Marshall
McLuhan
Unbound
Eric McLuhan
W. Terrence Gordon
Editors
(Ginko Press)--- We are in an electronic age "in which we stand as primitives of an underdeveloped and unknown culture."--- It is said that the main discovery of the nineteenth century was "the discovery of the technique of invention."--- "The great discovery of the twentieth century is the technique of suspended judgment."--- The humanist is a Luddite "because he gets a thrill of imagined potential from the fragmentary..."The humanist is more fascinated by the incomplete Hyperion of Keats than by the complete Prelude of Wordsworth.
--- In mid-twentieth century, AT&T was the largest business in the world "with a gross national product equal to the entire Canadian economy," and got that way by "doing nothing but move information. No wheels, no shafts, no belts, just the movement of information."--- "With the computer all move out of the age of number and statistics into the age of the curve and the simultaneous awareness of structures."With satellite broadcasting ... we move, scientist and humanist alike, into the world of instant and inexpensive access to anything and anybody on the globe.
§ § § Ginko Press has issued twenty previously published papers, chapters, and documents by Marshall McLuhan in separate booklets, nicely boxed and numbered. Included are "Printing and Social Change," "American Advertising," and "Culture without Literacy" --- the usual weighty ideas of one we might think of as a Media Philosopher. Each of the booklets includes a brief introduction by Terrence Gordon.
The quotes above come from #7, "The Humanities in the Electronic Age." They are typical rich McLuhanesque insights, sprinkled with references to Gibbon, Joyce, A. N. Whitehead, Shakespeare, Poe, Bertrand Russell, Leonardo de Vinci, C. P. Snow, Milton. It's heady stuff, especially for those of us who are fans of Understanding Media.
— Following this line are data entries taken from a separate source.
Relaxed structures: Rb2Li2ThO4

The amount of Ta in Rb2Li2ThO4 was varied, by putting it in place of one Th atom in cells of 54 and 36 atoms. In each cell the atoms and the lattice relaxed.

Rb2Li2ThO4 (C2/m), relaxed in r2SCAN:
{"group": "C2/m", "cell": {"a": 12.784, "b": 3.624, "c": 6.735, "beta": 111.48}, "sites": [["Li", "4i", 0.1846, 0.5, 0.9796], ["O", "4i", 0.0202, 0.5, 0.7935], ["O", "4i", 0.1935, 0, 0.1246], ["Rb", "4i", 0.143, 0, 0.577], ["Th", "2a", 0, 0, 0]]}

Rb2Li2ThO4 (C2/m), relaxed in PBEsol:
{"group": "C2/m", "cell": {"a": 12.731, "b": 3.609, "c": 6.684, "beta": 111.69}, "sites": [["Li", "4i", 0.184, 0.5, 0.9799], ["O", "4i", 0.0194, 0.5, 0.7935], ["O", "4i", 0.1937, 0, 0.1261], ["Rb", "4i", 0.143, 0, 0.5779], ["Th", "2a", 0, 0, 0]]}

Rb2Li2ThO4 (C2/m), relaxed in r2SCAN+D3(BJ)-ATM:
{"group": "C2/m", "cell": {"a": 12.736, "b": 3.611, "c": 6.67, "beta": 111.2}, "sites": [["Li", "4i", 0.1849, 0.5, 0.9801], ["O", "4i", 0.0209, 0.5, 0.7921], ["O", "4i", 0.1937, 0, 0.1263], ["Rb", "4i", 0.1429, 0, 0.5747], ["Th", "2a", 0, 0, 0]]}

Ta substituting for Th in Rb2Li2ThO4 (C2/m), 16.7% Ta, relaxed in r2SCAN:
{"group": "C2/m", "cell": {"a": 14.747, "b": 10.714, "c": 12.669, "beta": 121.83}, "sites": [["Li", "4i", 0.0046, 0.5, 0.1896], ["Li", "4i", 0.0115, 0, 0.699], ["Li", "8j", 0.0079, 0.1597, 0.1864], ["Li", "8j", 0.0141, 0.3317, 0.6995], ["O", "4i", 0.0589, 0.5, 0.3647], ["O", "4i", 0.0605, 0, 0.888], ["O", "4i", 0.1013, 0.5, 0.1223], ["O", "4i", 0.1057, 0, 0.6272], ["O", "8j", 0.0577, 0.1638, 0.3619], ["O", "8j", 0.0648, 0.3294, 0.8726], ["O", "8j", 0.0985, 0.1459, 0.1139], ["O", "8j", 0.1056, 0.3317, 0.6237], ["Rb", "4i", 0.2087, 0, 0.3453], ["Rb", "4i", 0.2246, 0.5, 0.8647], ["Rb", "8j", 0.2091, 0.3345, 0.3551], ["Rb", "8j", 0.213, 0.1675, 0.855], ["Ta", "2a", 0, 0, 0], ["Th", "2d", 0, 0.5, 0.5], ["Th", "4g", 0, 0.3269, 0], ["Th", "4h", 0, 0.1661, 0.5]]}

Ta substituting for Th in Rb2Li2ThO4 (C2/m), 16.7% Ta, relaxed in PBEsol:
{"group": "C2/m", "cell": {"a": 14.617, "b": 10.7, "c": 12.613, "beta": 121.58}, "sites": [["Li", "4i", 0.0064, 0.5, 0.1899], ["Li", "4i", 0.0112, 0, 0.6978], ["Li", "8j", 0.0086, 0.1594, 0.1863], ["Li", "8j", 0.0133, 0.3315, 0.6982], ["O", "4i", 0.0601, 0.5, 0.3655], ["O", "4i", 0.0617, 0, 0.888], ["O", "4i", 0.1012, 0.5, 0.1203], ["O", "4i", 0.1051, 0, 0.6255], ["O", "8j", 0.0587, 0.1636, 0.3625], ["O", "8j", 0.0635, 0.3292, 0.8715], ["O", "8j", 0.0986, 0.1424, 0.1117], ["O", "8j", 0.105, 0.3319, 0.6223], ["Rb", "4i", 0.2082, 0, 0.3432], ["Rb", "4i", 0.2218, 0.5, 0.8645], ["Rb", "8j", 0.209, 0.3357, 0.3559], ["Rb", "8j", 0.211, 0.1669, 0.8529], ["Ta", "2a", 0, 0, 0], ["Th", "2d", 0, 0.5, 0.5], ["Th", "4g", 0, 0.3275, 0], ["Th", "4h", 0, 0.1661, 0.5]]}

Ta substituting for Th in Rb2Li2ThO4 (C2/m), 16.7% Ta, relaxed in r2SCAN+D3(BJ)-ATM:
{"group": "C2/m", "cell": {"a": 14.698, "b": 10.677, "c": 12.616, "beta": 122.22}, "sites": [["Li", "4i", 0.0047, 0.5, 0.1899], ["Li", "4i", 0.0113, 0, 0.6995], ["Li", "8j", 0.0081, 0.1598, 0.1868], ["Li", "8j", 0.0134, 0.3316, 0.6992], ["O", "4i", 0.0602, 0.5, 0.3659], ["O", "4i", 0.0606, 0, 0.8879], ["O", "4i", 0.1021, 0.5, 0.1237], ["O", "4i", 0.1064, 0, 0.6291], ["O", "8j", 0.0591, 0.1638, 0.3631], ["O", "8j", 0.0654, 0.3295, 0.873], ["O", "8j", 0.0994, 0.1461, 0.1152], ["O", "8j", 0.1062, 0.3318, 0.6255], ["Rb", "4i", 0.2101, 0, 0.3472], ["Rb", "4i", 0.2244, 0.5, 0.864], ["Rb", "8j", 0.2106, 0.3343, 0.356], ["Rb", "8j", 0.214, 0.1673, 0.8565], ["Ta", "2a", 0, 0, 0], ["Th", "2d", 0, 0.5, 0.5], ["Th", "4g", 0, 0.3269, 0], ["Th", "4h", 0, 0.166, 0.5]]}

Ta substituting for Th in Rb2Li2ThO4 (C2/m), 25% Ta, spin-polarized, relaxed in r2SCAN:
{"group": "C2/m", "cell": {"a": 13.451, "b": 7.192, "c": 11.91, "beta": 100.7}, "sites": [["Li", "4i", 0.1441, 0, 0.3116], ["Li", "4i", 0.1492, 0.5, 0.3093], ["Li", "8j", 0.099, 0.2397, 0.1761], ["O", "4i", 0.0259, 0, 0.1763], ["O", "4i", 0.0364, 0.5, 0.1899], ["O", "4i", 0.1346, 0, 0.4792], ["O", "4i", 0.1356, 0.5, 0.4789], ["O", "8j", 0.1032, 0.205, 0.0139], ["O", "8j", 0.212, 0.246, 0.3038], ["Rb", "4i", 0.2063, 0, 0.8566], ["Rb", "4i", 0.2254, 0.5, 0.8617], ["Rb", "8j", 0.0332, 0.2537, 0.6458], ["Ta", "2a", 0, 0, 0], ["Th", "2b", 0, 0.5, 0], ["Th", "4f", 0.25, 0.25, 0.5]]}

Ta substituting for Th in Rb2Li2ThO4 (C2/m), 25% Ta, spin-polarized, relaxed in PBEsol:
{"group": "C2/m", "cell": {"a": 13.622, "b": 7.132, "c": 11.728, "beta": 99.49}, "sites": [["Li", "4i", 0.1444, 0, 0.3136], ["Li", "4i", 0.1495, 0.5, 0.3107], ["Li", "8j", 0.1005, 0.2413, 0.1745], ["O", "4i", 0.028, 0, 0.1767], ["O", "4i", 0.0396, 0.5, 0.1898], ["O", "4i", 0.137, 0, 0.4838], ["O", "4i", 0.1374, 0.5, 0.4821], ["O", "8j", 0.101, 0.2102, 0.0083], ["O", "8j", 0.2105, 0.2455, 0.3025], ["Rb", "4i", 0.2012, 0, 0.8487], ["Rb", "4i", 0.2302, 0.5, 0.8664], ["Rb", "8j", 0.029, 0.2554, 0.6445], ["Ta", "2a", 0, 0, 0], ["Th", "2b", 0, 0.5, 0], ["Th", "4f", 0.25, 0.25, 0.5]]}

Ta substituting for Th in Rb2Li2ThO4 (C2/m), 25% Ta, spin-polarized, relaxed in r2SCAN+D3(BJ)-ATM:
{"group": "C2/m", "cell": {"a": 13.302, "b": 7.162, "c": 11.9, "beta": 100.85}, "sites": [["Li", "4i", 0.1441, 0, 0.311], ["Li", "4i", 0.149, 0.5, 0.3093], ["Li", "8j", 0.0988, 0.2398, 0.1765], ["O", "4i", 0.0252, 0, 0.1762], ["O", "4i", 0.035, 0.5, 0.1902], ["O", "4i", 0.1333, 0, 0.4778], ["O", "4i", 0.1343, 0.5, 0.4779], ["O", "8j", 0.1046, 0.2056, 0.0148], ["O", "8j", 0.2131, 0.2463, 0.3037], ["Rb", "4i", 0.2077, 0, 0.8581], ["Rb", "4i", 0.2229, 0.5, 0.8611], ["Rb", "8j", 0.0348, 0.2531, 0.646], ["Ta", "2a", 0, 0, 0], ["Th", "2b", 0, 0.5, 0], ["Th", "4f", 0.25, 0.25, 0.5]]}

Relaxed structures: ScInN2

In ScInN2, every In atom was replaced by Al or Ga. Each began in the structure of ScInN2, and the atoms and the lattice relaxed within its symmetry.

ScInN2 (P4/nmm), relaxed in HSE06 (our DFT code):
{"group": "P4/nmm", "origin": 2, "cell": {"a": 3.23, "c": 9.134}, "sites": [["In", "2c", 0.25, 0.25, 0.1276], ["N", "2c", 0.25, 0.25, 0.3824], ["N", "2c", 0.25, 0.25, 0.8722], ["Sc", "2c", 0.25, 0.25, 0.6224]]}

ScInN2 (P4/nmm), relaxed in r2SCAN (our DFT code):
{"group": "P4/nmm", "origin": 2, "cell": {"a": 3.239, "c": 9.164}, "sites": [["In", "2c", 0.25, 0.25, 0.1277], ["N", "2c", 0.25, 0.25, 0.3827], ["N", "2c", 0.25, 0.25, 0.8721], ["Sc", "2c", 0.25, 0.25, 0.6221]]}

ScInN2 (P4/nmm), relaxed in r2SCAN+D3(BJ) (our DFT code):
{"group": "P4/nmm", "origin": 2, "cell": {"a": 3.227, "c": 9.13}, "sites": [["In", "2c", 0.25, 0.25, 0.1277], ["N", "2c", 0.25, 0.25, 0.3826], ["N", "2c", 0.25, 0.25, 0.8721], ["Sc", "2c", 0.25, 0.25, 0.6222]]}

ScInN2 (P4/nmm), relaxed in MS-PBEl (VASP):
{"group": "P4/nmm", "origin": 2, "cell": {"a": 3.257, "c": 9.229}, "sites": [["In", "2c", 0.25, 0.25, 0.1273], ["N", "2c", 0.25, 0.25, 0.3822], ["N", "2c", 0.25, 0.25, 0.8724], ["Sc", "2c", 0.25, 0.25, 0.623]]}

ScAlN2 (P4/nmm), relaxed in r2SCAN+D3(BJ) (our DFT code):
{"group": "P4/nmm", "origin": 2, "cell": {"a": 3.064, "c": 8.402}, "sites": [["Al", "2c", 0.25, 0.25, 0.1175], ["N", "2c", 0.25, 0.25, 0.361], ["N", "2c", 0.25, 0.25, 0.8888], ["Sc", "2c", 0.25, 0.25, 0.6364]]}

ScAlN2 (P4/nmm), relaxed in MS-PBEl (VASP):
{"group": "P4/nmm", "origin": 2, "cell": {"a": 3.103, "c": 8.466}, "sites": [["Al", "2c", 0.25, 0.25, 0.1173], ["N", "2c", 0.25, 0.25, 0.3611], ["N", "2c", 0.25, 0.25, 0.8894], ["Sc", "2c", 0.25, 0.25, 0.6363]]}

ScGaN2 (P4/nmm), unstable to distortion according to a learned potential, relaxed in HSE06 (our DFT code):
{"group": "P4/nmm", "origin": 2, "cell": {"a": 3.128, "c": 8.513}, "sites": [["Ga", "2c", 0.25, 0.25, 0.1198], ["N", "2c", 0.25, 0.25, 0.3678], ["N", "2c", 0.25, 0.25, 0.8864], ["Sc", "2c", 0.25, 0.25, 0.6353]]}

ScGaN2 (P4/nmm), unstable to distortion according to a learned potential, relaxed in PBEsol (our DFT code):
{"group": "P4/nmm", "origin": 2, "cell": {"a": 3.122, "c": 8.506}, "sites": [["Ga", "2c", 0.25, 0.25, 0.1209], ["N", "2c", 0.25, 0.25, 0.3696], ["N", "2c", 0.25, 0.25, 0.8862], ["Sc", "2c", 0.25, 0.25, 0.6343]]}

ScGaN2 (P4/nmm), unstable to distortion according to a learned potential, relaxed in r2SCAN+D3(BJ) (our DFT code):
{"group": "P4/nmm", "origin": 2, "cell": {"a": 3.123, "c": 8.499}, "sites": [["Ga", "2c", 0.25, 0.25, 0.1203], ["N", "2c", 0.25, 0.25, 0.3681], ["N", "2c", 0.25, 0.25, 0.8866], ["Sc", "2c", 0.25, 0.25, 0.635]]}

ScGaN2 (P4/nmm), unstable to distortion according to a learned potential, relaxed in MS-PBEl (VASP):
{"group": "P4/nmm", "origin": 2, "cell": {"a": 3.173, "c": 8.559}, "sites": [["Ga", "2c", 0.25, 0.25, 0.1186], ["N", "2c", 0.25, 0.25, 0.3679], ["N", "2c", 0.25, 0.25, 0.8874], ["Sc", "2c", 0.25, 0.25, 0.6352]]}

ScGaN2 (P4/nmm), held on the lattice of ScInN2, relaxed in HSE06 (our DFT code):
{"group": "P4/nmm", "origin": 2, "cell": {"a": 3.23, "c": 9.134}, "sites": [["Ga", "2c", 0.25, 0.25, 0.1137], ["N", "2c", 0.25, 0.25, 0.3515], ["N", "2c", 0.25, 0.25, 0.8913], ["Sc", "2c", 0.25, 0.25, 0.6527]]}

ScGaN2 (P4/nmm), held on the lattice of ScInN2, relaxed in PBEsol (our DFT code):
{"group": "P4/nmm", "origin": 2, "cell": {"a": 3.225, "c": 9.129}, "sites": [["Ga", "2c", 0.25, 0.25, 0.1156], ["N", "2c", 0.25, 0.25, 0.3631], ["N", "2c", 0.25, 0.25, 0.8883], ["Sc", "2c", 0.25, 0.25, 0.6414]]}

ScGaN2 (P4/nmm), held on the lattice of ScInN2, relaxed in r2SCAN (our DFT code):
{"group": "P4/nmm", "origin": 2, "cell": {"a": 3.239, "c": 9.165}, "sites": [["Ga", "2c", 0.25, 0.25, 0.114], ["N", "2c", 0.25, 0.25, 0.3521], ["N", "2c", 0.25, 0.25, 0.8914], ["Sc", "2c", 0.25, 0.25, 0.6522]]}

ScGaN2 (P4/nmm), held on the lattice of ScInN2, relaxed in r2SCAN+D3(BJ) (our DFT code):
{"group": "P4/nmm", "origin": 2, "cell": {"a": 3.227, "c": 9.13}, "sites": [["Ga", "2c", 0.25, 0.25, 0.1147], ["N", "2c", 0.25, 0.25, 0.3583], ["N", "2c", 0.25, 0.25, 0.8898], ["Sc", "2c", 0.25, 0.25, 0.6457]]}

ScGaN2 (P4/nmm), held on the lattice of ScInN2, relaxed in MS-PBEl (VASP):
{"group": "P4/nmm", "origin": 2, "cell": {"a": 3.257, "c": 9.23}, "sites": [["Ga", "2c", 0.25, 0.25, 0.1119], ["N", "2c", 0.25, 0.25, 0.3568], ["N", "2c", 0.25, 0.25, 0.8908], ["Sc", "2c", 0.25, 0.25, 0.6482]]}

For it was McLuhan who chose to "suspend judgment," who could speak of radio, television, advertising --- not in terms of content, good or bad, but in terms of what the media was doing to and with the individual.
He referred to television as "cool," because of its demands on the viewer. He noted that with the black-and-white 525 line television of his day, children tended to cluster closer to the set itself in order to comprehend the picture more fully. He also confirmed that the program content did not matter: whether it was Howdy-Doody or cops-and-robbers, a NIH study had proved that children become more violent immediately after watching a television program.
His vision of media was exhaustive. He stated that the main difference between motion pictures and television resolved itself as "light on" vs. "light through," although for the life of me I could never remember which was which, and why it mattered. I do remember that he took advertising seriously, as an art form, and thought of not only television and radio and telephones as media, but, too, cars and clocks. He was fond of the clock, referred to "the scent of time," pointing out that the ancient Chinese had a different aroma of burning incense for each hour of the day or night.
When I was teaching a media course at a local, unnamed Catholic university, (before I got fired --- my students, without asking my advice, turned the cool media of student newspaper into a hot neo-National Enquirer, the April Fool's issue, by offering the suggestion that the school's head nun was a live-in factotum at a local lap-dance bar).
Anyway, before that disaster, I had the students read a chapter a week from Understanding Media. They didn't get it, and they gave me a hard time of it. All this was well prefigured by McLuhan: "Our existing ideas of educational organization are still of the centre-margin pattern of institutionalized structure that is taken for granted by the baffled administrator as he meditates on the explosion in student population and the explosion in learning."
How is this centre-margin pattern to be maintained and TV to be fitted into it? How is the entire community to receive a higher education and present standards of instruction to be maintained?